I fall back in line rooted by Gooch's drumming and soon am in the zone. We fire off a set full of old classics fortified with some of the new songs. It's encouraging to see that people seem to really get off on the new stuff. The crowd is somewhat smaller than the last time we played here but seem way more into it. I can't see more than backlit shadows, but everyone seems to be moving. The response we receive is great. We hit our climax and return for an encore of 'Cactus Jack' and 'Destructo Rock'.

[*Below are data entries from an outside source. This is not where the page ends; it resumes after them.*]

{"formula": "AgCd2GaTe4", "sg": "Pmn2_1, no. 31", "xc": "ML-r²SCAN+rVV10", "incompressibility [GPa]": 44.4}
{"formula": "AgGaNY2 (010)", "sg": "Pmc2_1, no. 26", "xc": "ML-r2SCAN", "surface energy per unit area [J/m^2]": 1.24}
{"formula": "H14La6NaO15P2Sn2", "sg": "P-1, no. 2", "xc": "ML-HSE06", "predicted bandgap [eV]": 2.64}
{"formula": "crystalline Sc on amorphous ZrO2", "xc": "ML-r2SCAN", "remark": "a learned potential made the glass; this method failed a lab check", "gate electrode EWF [eV]": 3.49}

ML-PBEsol predicts that NaSrHf7O16 (space group P1) has a magnetization M of 0.010 μB per atom.
ML-r²SCAN gives Pd₂Ge (space group I4/mmm, no. 139) a magnetization M of 0.000 μB per atom.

Estimates, from a fitted model

For each compound: ML-estimated band gap [eV]; ML-estimated static relative permittivity
Cu0.272Li0.408Ag0.3InTe2: 1.06 11
BiOBr0.7I0.3: 1.98 40
Gd9Ge2Pb6BrO29: 2.91 21
Hg4Ti3Te9Br2: 0.95 31
Ba4LiAl2In8Br3O18: 3.33 13
InSb0.98As0.02: 0.17 17
C2/m TaTe6P2: 0.47 23
I-4 Cu2Zn0.87Cd0.13SnS4: 1.49 11
TiGe0.9Sb0.1Ru2: 0.23 47
Cu1.6Ni0.4O: 2.32 8
AgCdGaS3: 2.41 9
Fm-3m Sr3CrO6: 1.35 13
La1.4Tb0.6ZnIrS6: 1.56 15
CuAs3: 0.85 16
P-31c BaSnSO6: 4.94 9
La3Mo(IO2)3: 2.49 15
ZnAlAsTe: 2.17 11
SrCl1.2I0.8: 6.09 8
O5PdPr2Sr: 2.42 23
Sn0.55Ge0.45Se: 0.96 25
S3SbTl: 1.66 36
LiAl0.15Ga0.85S2: 4.02 7.6
Rb2CdCl2Br2: 4.31 7.1
Rb3ClO3: 3.75 6.2
Cs4Hg0.8Na0.2Se4HO0.5: 1.68 9
Bi1.48Sb0.52Te3: 0.15 150
Tb0.4Pr0.6H2Br: 2.85 13
Ca3Ti2O5Br4: 3.32 13
TeAgAsO5: 3.37 12
CdCu0.1Ag0.9AsS3: 2.02 13
Ba5Zn(In2Se5)3: 2.20 13
F-43m Zn0.96Mn0.04S: 3.56 9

| Formula | Space group | Case | Functional | Remark | Result |
|---|---|---|---|---|---|
| YTaO4 | Cmc21 | (010) surface, from the bulk band edges | ML-HSE06 | - | ionization energy 8.07 eV |
| Sr2Si | Pnma | Eu on Sr's site | ML-HSE06 | further charges may be stable | transition level above valence band (+1/0) 0.19 eV |
| CrSi2Ni28Mo | Pmmm | - | ML-r²SCAN | - | plasma frequency 2.82 eV |
| RhZn4Mg8Ca5Ba2 | P4/mmm | - | ML-r²SCAN | - | bulk modulus 30.6 GPa |
| Ti15GeO32 | P-4m2 | - | ML-r²SCAN | - | formation energy -3.22 eV/atom |
| ZnLaAsO | P4/nmm | Zr atom occupying a La lattice site (ZrLa) | ML-DD-RSH-CAM | further charges may be stable | transition level above valence band (+1/0) 1.32 eV |
| Rh9In7S24 | C2/m | - | ML-r²SCAN+rVV10 | - | mean lattice thermal conductivity with one isotope of each element at 300 K by the Boltzmann equation in r2SCAN 7.7 W/(m K) |
| La2Al3 | Fdd2 | - | ML-r²SCAN | - | plasma frequency 2.17 eV |
| Co2Sc3Ge4AsS11 | P6_3mc | - | ML-r²SCAN+rVV10 | - | shear modulus 26.4 GPa |
| Pb5IrTi7O20 | P-1 | Ti–Ir antisite pair, charge: 0 | ML-r²SCAN | - | energy to exchange two nearby atoms 0.15 eV |
| Ga2Fe2Sm(110) surface | P4/nmm | - | ML-r²SCAN | - | adsorption energy of H2O by r2SCAN -0.80 eV |
| ScHf3N5 | Cm | Si on Hf's site, in the growth that favours it most | ML-r²SCAN with HSE06 band edges | further charges may be stable | formation energy with Fermi level in mid gap 2.08 eV |
| In4CdP4S | P2_1 | S on the P site (SP) | ML-r²SCAN with HSE06 band edges | further charges may be stable | transition level above valence band (+1/0) 1.44 eV |
| UCs6S6 | R-3 | - | ML-r²SCAN+rVV10 | - | hole mass 4.4 m_e |
| SnMgCo2Te4(001) surface | I-42m | - | ML-r²SCAN | - | ionization energy 5.07 eV |
| In4Sc3Zn | P4/mmm | - | ML-r²SCAN | - | predicted band gap 0.00 eV |
| MoZrO4(001) surface | P-1 | - | ML-r²SCAN | - | surface energy 1.33 J/m2 |
| interface of NaNbO3 with SrZr0.75Hf0.25O3, pseudomorphic on NaTaO3(001) | - | - | an ML model of a dielectric-dependent hybrid+SOC | this method failed a lab check | hole barrier from the first layer into the second 0.21 eV |
| HfLa2SrO6 | R3 | - | ML-r²SCAN | - | mean linear thermal expansion at 300 K 7.2 ppm/K |
| hexagonal Hf(0001)/trigonal Pd3P2S8(0001) | - | - | ML-r²SCAN+rVV10 with HSE06 band edges | this method failed a lab check | electron barrier 1.09 eV |
| amorphous Zr57Ti39Mg4 | - | - | ML-r²SCAN | a learned potential made the glass | density 5.70 g/cm³ |
| TiAc2O5 | Pnma | Ac on the Ti site (AcTi), growth conditions most conducive to defect formation | ML-r²SCAN with HSE06 band edges | further charges may be stable | formation energy with Fermi level in mid gap 1.45 eV |
| Lu0.6Hf0.4O1.24N0.31/SiGe3 stack | - | - | ML-r²SCAN with hybrid band edges | a learned potential made the glass; this method failed a lab check | electron barrier 2.12 eV |
| Fm-3m YP(100) on Pnma LaGaO3(100) | - | - | ML-r²SCAN+rVV10 | this method failed a lab check | work of separation 1.20 J/m² |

If Chapel Hill was ever the epicenter of... uh, anything, it was certainly this night. And Ground Zero was the Local 506. And what was causin' all this...??? Anyone that knows me can attest that I'm not given to moments of self-aggrandizement but I truly feel this line-up can hold their own against any band treading the boards anywhere in the world, especially in Chapel Hill...
We've been progressing on new material. Recently Barry demoed out some tracks he built from some of my riff ideas and it looks like the right direction to go. The plan for the next six weeks is to start getting more tracks recorded for what I personally hope to be a full length LP. We'll see. Either way, I feel really lucky to be a part of this and I anticipate producing some really great stuff in the future. Meanwhile we've got a few things recently recorded that are very close to seeing release, including our split with Malcolm Tent. Plus the 'Southern Hostility' Demos, which is something I'm super excited about! It's all coming soon, folks. And Tennessee, we're headed your way in January, so get ready! As always, info can be obtained on our facebook page and www.antiseen.com - so get on it!!

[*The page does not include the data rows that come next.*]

formula  space group  case  functional  remark  result
La2Zn2O5  Pnma  -  ML-r2SCAN  -  clamped-ion dielectric permittivity ε(∞) 4.49
Sr20Si2I6N13Cl3  P1  -  ML-r2SCAN  -  ion-clamped dielectric constant (r²SCAN) 4.49
BaY2Se4  I-42d  -  ML-r²SCAN+rVV10  -  bulk modulus 60 GPa
SrSiSb2Se8  P-1  -  ML-HSE06  -  clamped-ion dielectric permittivity ε(∞) 7.46
AuTiAs2  I41/amd  -  ML-r2SCAN  -  bulk modulus 112 GPa
Ca2(SeO4)(TeO3)  P21  -  ML-r2SCAN  without LO-TO splitting  highest Γ-point phonon frequency 910 cm^-1
Ba3In2P4  C2/c  Tb on In's site, in the growth that favours it most  ML-r²SCAN+rVV10 with HSE06 band edges  further charges may be stable  formation energy ΔEf with the Fermi level at the center of the bandgap 0.94 eV
CaSb2O4  Pbcm  -  ML-r2SCAN  -  E_form -2.02 eV/atom
Rb8Ge8Pb3Br30  R3m  -  ML-r²SCAN+rVV10  -  electron effective mass 0.38 mₑ
Na6AlAs3  P63/m  (10-10) facet, from the bulk band edges  ML-HSE06  -  VBM depth below vacuum 3.09 eV
K5SbS  I41md  -  ML-HSE06  -  estimated band gap 1.28 eV
Cs4Na2BiSb  P-6m2  -  ML-r²SCAN+rVV10  -  effective mass (holes) 2.38 mₑ
Cmcm CrB(010) on C2/m Lu2Si2O7(010), fit 2  -  -  ML-r²SCAN+rVV10  this method failed a lab check  work of separation per unit area 1.69 J/m2
LaVO4  P21/c  interstitial H  ML-r²SCAN with HSE06 band edges  further charges may be stable  (+1/0) CTL above the VBM 3.62 eV
Ca3BeO4  Pm-3m  at 300 K  ML-r²SCAN+U  -  kL (no isotope scattering) 7.1 W/mK
LuY3O6  C2  Zr-for-Lu substitution (Zr_Lu), in the growth that favours it most  ML-r²SCAN with HSE06 band edges  further charges may be stable  formation energy ΔEf with the Fermi level at the center of the bandgap -1.53 eV
BaSrMnS3  Pnma  (110) facet  ML-r²SCAN+rVV10  -  VBM depth below vacuum 4.15 eV
Na4YSb3S8  R-3m  -  ML-r2SCAN  -  clamped-ion dielectric permittivity ε(∞) 7.82
Sc2TcPt  Fm-3m  (100) surface  ML-r2SCAN  -  surface energy 2.09 J/m2
Ga2GeS  Pm  at 300 K  ML-r²SCAN+rVV10  -  kL (no isotope scattering) 11.2 W/mK
Cu4ScSe4  P-3m1  (10-12) surface  ML-r²SCAN+rVV10  -  WF 5.24 eV
Ba0.37Te0.3Se0.26Sn0.07 glass  -  -  ML-r²SCAN+rVV10  a learned potential made the glass  formation energy E_f -1.25 eV/atom
CuMgF4  C2/c  (110) facet, from the bulk band edges  ML-r2SCAN  -  VBM depth below vacuum 7.43 eV
Al2Te3 (aluminum telluride)  P21/c  at 300 K  ML-r2SCAN  -  kL (no isotope scattering) 1.53 W/mK
C12H10CdNp2O4  P-1  -  ML-r²SCAN+rVV10  -  effective mass (holes) 24.7 mₑ
hexagonal Pd2Si(10-10)/orthorhombic Bi2GeO5(100) interface  -  -  ML-r²SCAN+rVV10 with HSE06 band edges  this method failed a lab check  Ec − EF at the interface 0.62 eV
NaNbO3/Ca0.5Pb0.5Hf0.25Ge0.75O3, pseudomorphic on SrTiO3(001)  -  -  an ML model of a dielectric-dependent hybrid+SOC  this method failed a lab check  valence band offset (NaNbO3 relative to Ca0.5Pb0.5Hf0.25Ge0.75O3) -1.23 eV
AgAlGe2O6  C2/c  N on O's site  ML-DD-RSH-CAM  further charges may be stable  (+1/0) CTL above the VBM 1.31 eV
Al5O3N3  Pmm2  -  ML-HSE06  -  clamped-ion dielectric permittivity ε(∞) 3.26
Ca2BiO2(PO4)  Pc  -  ML-r²SCAN+rVV10  -  bulk modulus 73 GPa
Sr3Ni5O12  Pm  (201) facet  ML-r2SCAN  -  VBM depth below vacuum 4.55 eV
silicon yttrium tantalum oxynitride glass (Si0.67Y0.2Ta0.13O1.357N0.405)  -  -  ML-HSE06  a learned potential made the glass  estimated Eg including tail states 4.08 eV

In closing I wanna take a moment and extend 'happy birthday' wishes out to my old friend Jeff Williams, aka Biggy Stardust. Jeff is the host and creative force behind the 'Possum Pit Podcast', our semi-weekly discussion panel that you can find on iTunes or YouTube. Inspired by the 'Broadstreet Breakdown' podcast, we contemplate the finer points of World Culture - pro wrestling, rock & roll, TV sitcoms and b-movies. If you haven't checked it out already, I eagerly invite you to do so. And leave a comment and/or rating while your at it.
Anyways, I first met Jeff Williams sometime around early 2001. With an easy going attitude masking a sharp, dark wit that outmatches and outpaces my own, his friendship has proven to be one of my best. For several years we gleefully aggravated and annoyed anyone we felt suffered from an over-inflated sense of self-worth. Which pretty much meant anyone that wasn't us. Like some sort of distorted punk rock version of Statler and Waldorf from the Muppet show, nothing was off limits for our barbed commentary (read: contempt and insults). With loudmouthed alcohol-fueled stupidity that steadily advanced (already) negative opinions toward us, we soldiered onward reveling in the loathing.

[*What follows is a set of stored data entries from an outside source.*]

According to ML-r2SCAN, Sc2ThRu6 (space group C2/m) has a largest atomic moment of 0.345 μB. At the ML-r2SCAN level, TaMn6AlTe2Rh2 (space group Amm2) shows a largest atomic moment of 4.0 μB. At the ML-r2SCAN+U+rVV10 level, CuHfSiO5 (space group P21/m) shows a largest atomic moment of 0.70 μB. At the ML-r2SCAN+rVV10 level, trigonal Ba<sub>6</sub>NiGe<sub>5</sub>Se<sub>4</sub>S<sub>18</sub> (space group P-3m1) shows a largest atomic moment of 1.40 μB. According to ML-r2SCAN+U, orthorhombic Li<sub>2</sub>CuCoO<sub>4</sub> (space group Imma) has a largest atomic moment of 1.11 μB. At the ML-r2SCAN+U+rVV10 level, Cu3NiGe2MoO9 (space group R3) shows a largest atomic moment of 1.75 μB. At the ML-r2SCAN+U+rVV10 level, orthorhombic MnScCl<sub>4</sub> (space group Cmcm) shows a largest atomic moment of 4.5 μB. According to ML-r2SCAN, tetragonal Mg<sub>3</sub>Fe<sub>2</sub>Ti<sub>5</sub>N<sub>10</sub> (space group I4mm) has a largest atomic moment of 3.05 μB. At the ML-r2SCAN level, orthorhombic TaVGe<sub>2</sub> (space group Pbam) shows a largest atomic moment of 0.85 μB. At the ML-r2SCAN level, hexagonal Mn<sub>2</sub>Pd<sub>12</sub>P<sub>7</sub> (space group P-6) shows a largest atomic moment of 4.2 μB. According to ML-r2SCAN+rVV10, ReSe16Sn15 (space group R3m, no. 160) has a largest atomic moment of 1.98 μB. According to ML-r2SCAN+rVV10, Ni4Bi4P4O19 (space group Pbcn) has a largest atomic moment of 1.64 μB.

ML estimates.

Formula  Symmetry  Theory  E_form [eV/atom]
C26H28Cl2N4O2RuSe2  C2  ML-r2SCAN+rVV10  -0.12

Machine-learning estimates for real and hypothetical materials

We ran ML-r2SCAN on YIrP2 (space group Cmcm) and found that its optical reflectivity R at 550 nm is 44.9 %. When Y2Ir6C (space group Fm-3m) is calculated with ML-r2SCAN, the Young modulus is 318 GPa. We ran ML-r2SCAN+rVV10 on amorphous Mg27Te58Se15 (remark: a learned potential made the glass) and found that its average CN is 3.4. We ran ML-r2SCAN on La2SrCaPd (space group P4/mmm) and found that its energy of cohesion is 3.41 eV atom⁻¹. We ran ML-r2SCAN on PuRuO2 (space group Pnma) and found that its C33 is 260 GPa. When ThGeS (space group I4/mmm) is calculated with ML-r2SCAN, the worst-axis resistivity scaling figure of merit ρ0 × λ is 263 ×10⁻¹⁶ Ω m². We ran ML-r2SCAN shifted to the HSE06 gap on ZnHfF6 (space group Fm-3m) and found that its energy at which direct absorption first reaches 10 per micrometre is 9.47 eV. When lithium hexafluorostannate (Li2SnF6) (space group P-31m) (300 K) is calculated with ML-r2SCAN, the 50% thermal conductivity accumulation frequency is 69.2 cm-1. We ran ML-r2SCAN on LaNi2Si3 (space group I4/mmm) and found that its logarithmic volume derivative of the magnetic moment is 2.23. When Th8CoCa3 (space group P63mc) is calculated with ML-r2SCAN, the logarithmic volume derivative of the magnetic moment is 5.83. We ran ML-r2SCAN on Ir2NbIn (space group P4/mmm) and found that its V/N is 16.3 Å3/atom. We ran ML-r2SCAN on Mg2Zn3Ga2 (space group C2/m) and found that its lowest bare plasma energy over all polarisations is 6.02 eV. We ran ML-r2SCAN on SrZr3In12 (space group P21212) and found that its imaginary part of the interband dielectric function at 2 eV is 30.0. When interstitial Se in ordered BaSe0.8Te0.2 (space group R3m) (optimal growth conditions for forming the defect) is calculated with ML-r2SCAN with HSE06 band edges (remark: further charges may be stable), the formation energy (charge +1, Fermi level at VBM) is 1.15 eV. We ran ML-r2SCAN+rVV10 on C16H13NO3S2 (space group P21) and found that its estimated minimum vertical gap between the valence and conduction bands is 3.20 eV. We ran ML-r2SCAN+rVV10 on NaIn2Ga (space group Pnma) and found that its optical reflectivity R at 550 nm is 70.0 %.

Li2Ba2Ge3 (Cmcm, no. 63); ML-r2SCAN; product of resistivity and electron mean free path along the least favourable axis: 105 ×10⁻¹⁶ Ω m²
LiBaSbCl6 (P312, no. 149); ML-r2SCAN+rVV10; linear pressure coefficient of E_g: -29 meV/GPa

A fitted model's guesses (not simulated directly).

Rb2CuGe2BSe7 (space group R3m) / ML-r²SCAN+rVV10 / vibrational free energy (200 K) -1.9 meV/atom
Ca2Fe3As4 (space group C2/m) / ML-r2SCAN / vibrational free energy (200 K) 6.6 meV/atom
CaMg2P2 (space group P-3m1) / ML-r2SCAN / vibrational free energy (200 K) 29.8 meV/atom
ScSe (space group #225) / ML-r2SCAN / vibrational free energy (200 K) 2.9 meV/atom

# Estimates from a network trained on simulations for materials that may not exist (not simulated directly)

Calculations on Rb3TeS2 (P-62m) with ML-r²SCAN+rVV10 yield a CBM effective mass of 0.41 mₑ.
# Surrogate-model predictions for real and hypothetical materials (not first-principles results)

Compound, Space group, Case, Method, Remark, Result
orthorhombic BiTaO4 (010)/rhombohedral In6WO12 (0001) stack, -, -, ML-r2SCAN+rVV10 with HSE06 band edges, -, valence band lineup (BiTaO4 measured from In6WO12) 0.9 eV
orthorhombic K3LiSi4, "Pnma, #62", -, ML-DFT (r2SCAN), -, estimated bandgap 1.8 eV
orthorhombic LiSrCeS3(0 0 1) slab, "Pnma, #62", from the bulk band edges, ML-hybrid DFT (HSE06), -, ionization potential (IP) 3.9 eV
tetragonal SrRhAg2Ga, "P4/mmm, #123", -, ML-DFT (r2SCAN), -, plasma energy ħω_p 4.0 eV
scheelite-type SrMoO4 (112)/Sb (0001) interface, -, -, ML-r2SCAN+rVV10 with HSE06 band edges, -, Ec − EF at the interface 1.3 eV
monoclinic Ba2Sr3Sb4, "P21/c, #14", -, ML-r2SCAN+rVV10, -, modulus of rigidity (G) 22 GPa
monoclinic Cs2Rb3LiTi2O7, "Pc, #7", -, ML-DFT (r2SCAN), -, compression modulus 36 GPa
"cubic SrTe (100)/hexagonal CaAgAs (10-10) stack, fit 2", -, -, ML-r2SCAN+rVV10 with HSE06 band edges, -, valence band lineup (SrTe measured from CaAgAs) -1.7 eV
tetragonal RbTaSBr4, "P4/n, #85", -, ML-DFT (r2SCAN), -, compression modulus 11 GPa
KLu2CuO4, P-3m1, -, ML-DFT (r2SCAN), -, enthalpy of formation -2.8 eV per atom
Ni with F in solid solution (550 K), -, -, ML-DFT (r2SCAN), -, grain boundary segregation free energy -1.5 eV
FeGe on diamond(111), -, -, ML-r2SCAN with HSE06 band edges, this method failed a lab check, Ec − EF at the interface 4.1 eV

AuIrF6 (P-1) by ML-r2SCAN+rVV10 → hole mass 3.4 m_e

Taking it too far was par for the course, and ultimately sent us sideways with each other. I'll take the blame for that misstep. With the aid of some maturity (and sobriety) we've mended the fence. The mileage has included some of the proverbial change of venue moments that life inevitably provides. We are very different than we were a decade ago, however we also still very much the same. Which is to say we time our punches a little better. Anyhow, not to be overly sentimental or nothing, but I love the guy like a brother. Happy birthday pal, all the best to you!